Tesla nasdaq Tsla Shares Take Hit Amidst China Price Cuts and Factory Woes in Europe

Tesla (NASDAQ: TSLA) Shares Take Hit Amidst China Price Cuts and Factory Woes in Europe

Tesla (NASDAQ: TSLA) shares declined more than 3% as the EV giant announced price cuts in China and revealed disruptions at its sole European factory due to attacks in the Red Sea.

The company has slashed the starting prices of the Model 3 and Model Y sport utility vehicles. The Model 3 sedan now sees a 5.9% reduction, priced at 245,900 yuan ($34,300), while the Model Y SUV is marked down by 2.8% to 258,900 yuan.

In addition, Tesla (NASDAQ: TSLA) has revealed plans to temporarily halt production at its Model Y plant near Berlin from January 29 to February 11. This decision is in response to suppliers shifting transport routes due to recent attacks on vessels in the Red Sea.

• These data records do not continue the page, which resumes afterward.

Relaxed structures: P63/mmc Re(10-10) on I41/a CaWO4(001)

7 cells of Re(10-10) on 3 of CaWO4(001), with [1-21-3] along [100]; the film is strained by +0.1% and −4.6% in the plane and +1.8% along its normal. The learned potential PET-MAD placed the film on the substrate, for up to three pairs of terminations. DFT then relaxed up to 6 Å on each side of the interface, with the rest of the substrate held and the rest of the film rigid, and the same atoms of each slab alone.

The interface (Ca21O84Re70W21), relaxed in r2SCAN+rVV10:
196
Lattice="5.2217 0 0 0 15.6651 0 0 0 44.8" pbc="T T F"
O 4.329 1.166 6.923
O 0.888 4.069 6.923
O 4.329 6.388 6.923
O 0.888 9.291 6.923
O 4.329 11.61 6.923
O 0.888 14.512 6.923
W 5.217 0.004 7.908
Ca 2.607 2.612 7.932
W 5.217 5.226 7.908
Ca 2.607 7.833 7.932
W 5.217 10.448 7.908
Ca 2.607 13.055 7.932
O 1.287 0.911 8.81
O 3.929 4.314 8.807
O 1.287 6.133 8.81
O 3.929 9.536 8.807
O 1.287 11.355 8.81
O 3.929 14.757 8.807
O 3.968 1.751 9.721
O 1.252 3.473 9.724
O 3.968 6.973 9.721
O 1.252 8.695 9.724
O 3.968 12.194 9.721
O 1.252 13.916 9.724
Ca 2.609 0.001 10.662
W 5.221 2.611 10.671
Ca 2.609 5.222 10.662
W 5.221 7.832 10.671
Ca 2.609 10.444 10.662
W 5.221 13.054 10.671
O 0.816 1.363 11.649
O 4.404 3.86 11.65
O 0.816 6.584 11.649
O 4.404 9.082 11.65
O 0.816 11.806 11.649
O 4.404 14.303 11.65
O 3.429 1.351 12.535
O 1.793 3.871 12.535
O 3.429 6.573 12.535
O 1.793 9.092 12.535
O 3.429 11.795 12.535
O 1.793 14.314 12.535
Ca 0 0 13.513
W 2.611 2.611 13.513
Ca 0 5.222 13.513
W 2.611 7.833 13.513
Ca 0 10.443 13.513
W 2.611 13.054 13.513
O 1.351 1.793 14.491
O 3.87 3.429 14.491
O 1.351 7.014 14.491
O 3.87 8.651 14.491
O 1.351 12.236 14.491
O 3.87 13.872 14.491
O 3.87 0.818 15.349
O 1.351 4.404 15.349
O 3.87 6.04 15.349
O 1.351 9.625 15.349
O 3.87 11.262 15.349
O 1.351 14.847 15.349
W 2.611 0 16.327
Ca 0 2.611 16.327
W 2.611 5.222 16.327
Ca 0 7.833 16.327
W 2.611 10.443 16.327
Ca 0 13.054 16.327
O 1.793 1.26 17.305
O 3.429 3.962 17.305
O 1.793 6.481 17.305
O 3.429 9.184 17.305
O 1.793 11.703 17.305
O 3.429 14.406 17.305
O 4.404 1.26 18.164
O 0.818 3.962 18.164
O 4.404 6.481 18.164
O 0.818 9.184 18.164
O 4.404 11.703 18.164
O 0.818 14.406 18.164
W 0 0 19.142
Ca 2.611 2.611 19.142
W 0 5.222 19.142
Ca 2.611 7.833 19.142
W 0 10.443 19.142
Ca 2.611 13.054 19.142
O 1.26 0.818 20.12
O 3.962 4.404 20.12
O 1.26 6.04 20.12
O 3.962 9.625 20.12
O 1.26 11.262 20.12
O 3.962 14.847 20.12
O 1.256 3.483 20.942
O 3.968 12.181 20.942
O 3.901 1.787 20.963
O 3.895 7.017 21.038
O 1.328 8.648 21.038
O 1.322 13.878 20.964
W 5.168 2.676 21.864
W 0.002 7.831 21.934
W 0.056 12.986 21.865
Ca 2.612 -0.001 22.007
Ca 2.522 5.236 22.049
Ca 2.703 10.428 22.048
O 0.728 1.383 22.813
O 4.296 3.888 22.827
O 0.931 11.776 22.827
O 4.497 14.281 22.814
O 0.729 6.559 22.936
O 4.497 9.105 22.936
O 1.581 3.82 23.925
O 3.649 11.843 23.92
O 3.153 1.239 24.184
O 2.075 14.423 24.191
O 3.328 6.563 24.382
O 1.902 9.1 24.385
Ca 0.002 -0.001 24.455
Ca 5.049 5.113 24.693
Ca 0.179 10.549 24.692
W 2.194 2.515 25.022
W 3.037 13.146 25.021
W 2.617 7.831 25.426
O 3.689 3.546 25.548
O 1.546 12.108 25.548
O 0.624 1.723 25.705
O 4.609 13.936 25.704
O 1.012 6.739 25.787
O 4.225 8.915 25.786
Re 0.01 7.829 27.314
Re 4.591 1.176 27.441
Re 3.037 3.41 27.436
Re 2.203 12.244 27.434
Re 0.649 14.479 27.44
Re 1.467 5.593 27.527
Re 3.771 10.061 27.528
Re 2.621 7.826 28.248
Re 1.969 1.117 28.251
Re 0.447 3.402 28.336
Re 4.124 5.626 28.314
Re 1.117 10.027 28.314
Re 4.796 12.252 28.335
Re 3.274 14.536 28.251
Re 0.01 15.659 29.737
Re 3.733 2.222 29.812
Re 0.768 6.713 29.82
Re 4.473 8.941 29.821
Re 1.508 13.432 29.811
Re 2.27 4.461 29.932
Re 2.971 11.193 29.932
Re 1.121 2.205 30.693
Re 4.888 4.475 30.698
Re 3.365 6.707 30.712
Re 1.877 8.946 30.711
Re 0.354 11.179 30.698
Re 4.122 13.448 30.692
Re 2.621 15.659 30.67
Re 4.486 1.109 32.263
Re 2.999 3.346 32.292
Re 1.505 5.589 32.296
Re 0.01 7.827 32.292
Re 3.736 10.065 32.296
Re 2.242 12.307 32.293
Re 0.756 14.545 32.262
Re 1.876 1.113 33.124
Re 0.384 3.351 33.124
Re 4.114 5.589 33.124
Re 2.622 7.827 33.124
Re 1.13 10.065 33.124
Re 4.86 12.303 33.124
Re 3.368 14.541 33.124
Re 3.737 2.233 34.726
Re 2.245 4.471 34.726
Re 0.754 6.708 34.726
Re 4.483 8.946 34.726
Re 2.991 11.184 34.726
Re 1.5 13.422 34.726
Re 0.008 15.66 34.726
Re 1.132 2.231 35.577
Re 4.862 4.469 35.577
Re 3.37 6.707 35.577
Re 1.878 8.945 35.577
Re 0.387 11.183 35.577
Re 4.116 13.421 35.577
Re 2.624 15.659 35.577
Re 4.491 1.109 37.161
Re 2.999 3.347 37.161
Re 1.507 5.585 37.161
Re 0.015 7.822 37.161
Re 3.745 10.06 37.161
Re 2.253 12.298 37.161
Re 0.761 14.536 37.161
Re 1.874 1.115 37.856
Re 0.382 3.352 37.856
Re 4.112 5.59 37.856
Re 2.62 7.828 37.856
Re 1.128 10.066 37.856
Re 4.858 12.304 37.856
Re 3.366 14.542 37.856

The strained slab of P63/mmc Re(10-10) alone (Re70), relaxed in r2SCAN+rVV10:
70
Lattice="5.2217 0 0 0 15.6651 0 0 0 24" pbc="T T F"
Re 4.492 1.111 6.818
Re 3 3.348 6.818
Re 1.508 5.586 6.818
Re 0.017 7.824 6.818
Re 3.746 10.062 6.818
Re 2.254 12.3 6.818
Re 0.762 14.538 6.818
Re 1.881 1.111 7.556
Re 0.389 3.349 7.556
Re 4.119 5.587 7.556
Re 2.627 7.825 7.556
Re 1.135 10.063 7.556
Re 4.865 12.3 7.556
Re 3.373 14.538 7.556
Re 3.746 2.23 9.133
Re 2.254 4.468 9.133
Re 0.762 6.705 9.133
Re 4.492 8.943 9.133
Re 3 11.181 9.133
Re 1.508 13.419 9.133
Re 0.017 15.657 9.133
Re 1.135 2.23 9.983
Re 4.865 4.468 9.983
Re 3.373 6.705 9.983
Re 1.881 8.943 9.983
Re 0.389 11.181 9.983
Re 4.119 13.419 9.983
Re 2.627 15.657 9.983
Re 4.492 1.111 11.581
Re 3 3.349 11.581
Re 1.508 5.587 11.581
Re 0.016 7.824 11.581
Re 3.746 10.062 11.581
Re 2.254 12.3 11.581
Re 0.762 14.538 11.581
Re 1.882 1.111 12.412
Re 0.39 3.349 12.412
Re 4.12 5.587 12.412
Re 2.628 7.824 12.412
Re 1.136 10.062 12.412
Re 4.866 12.3 12.412
Re 3.374 14.538 12.412
Re 3.744 2.23 14.014
Re 2.252 4.468 14.014
Re 0.76 6.706 14.014
Re 4.49 8.944 14.014
Re 2.998 11.181 14.014
Re 1.506 13.419 14.014
Re 0.014 15.657 14.014
Re 1.139 2.229 14.865
Re 4.869 4.467 14.865
Re 3.377 6.705 14.865
Re 1.885 8.942 14.865
Re 0.393 11.18 14.865
Re 4.122 13.418 14.865
Re 2.631 15.656 14.865
Re 4.497 1.106 16.45
Re 3.005 3.344 16.45
Re 1.513 5.582 16.45
Re 0.022 7.82 16.45
Re 3.751 10.058 16.45
Re 2.259 12.296 16.45
Re 0.767 14.533 16.45
Re 1.88 1.112 17.144
Re 0.388 3.35 17.144
Re 4.118 5.588 17.144
Re 2.626 7.826 17.144
Re 1.134 10.063 17.144
Re 4.864 12.301 17.144
Re 3.372 14.539 17.144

Tesla shares dropped as much as 4.2% on Friday. This marks the 11th drop in 12 sessions for the stock. The recent stock movement coincides with the announcement from Hertz Global Holdings, outlining its plan to sell off one-third of its electric vehicle fleet in the United States.

Since late 2022, Tesla has consistently reduced prices in China, prompting other manufacturers to follow suit. This has caused a widespread squeeze on profit margins in the industry. XPeng Inc. (NYSE: XPEV) and BYD Co., among domestic manufacturers and prominent global players such as Volkswagen AG, have lowered their vehicle prices to protect their market share. Even then, less than one-third of local carmakers met yearly sales goals.

Tesla achieved its annual delivery goal, selling 1.81 million vehicles worldwide in 2023, with over 50% coming from its Shanghai factory. However, BYD has emerged as the world’s top seller of battery-electric cars in the fourth quarter.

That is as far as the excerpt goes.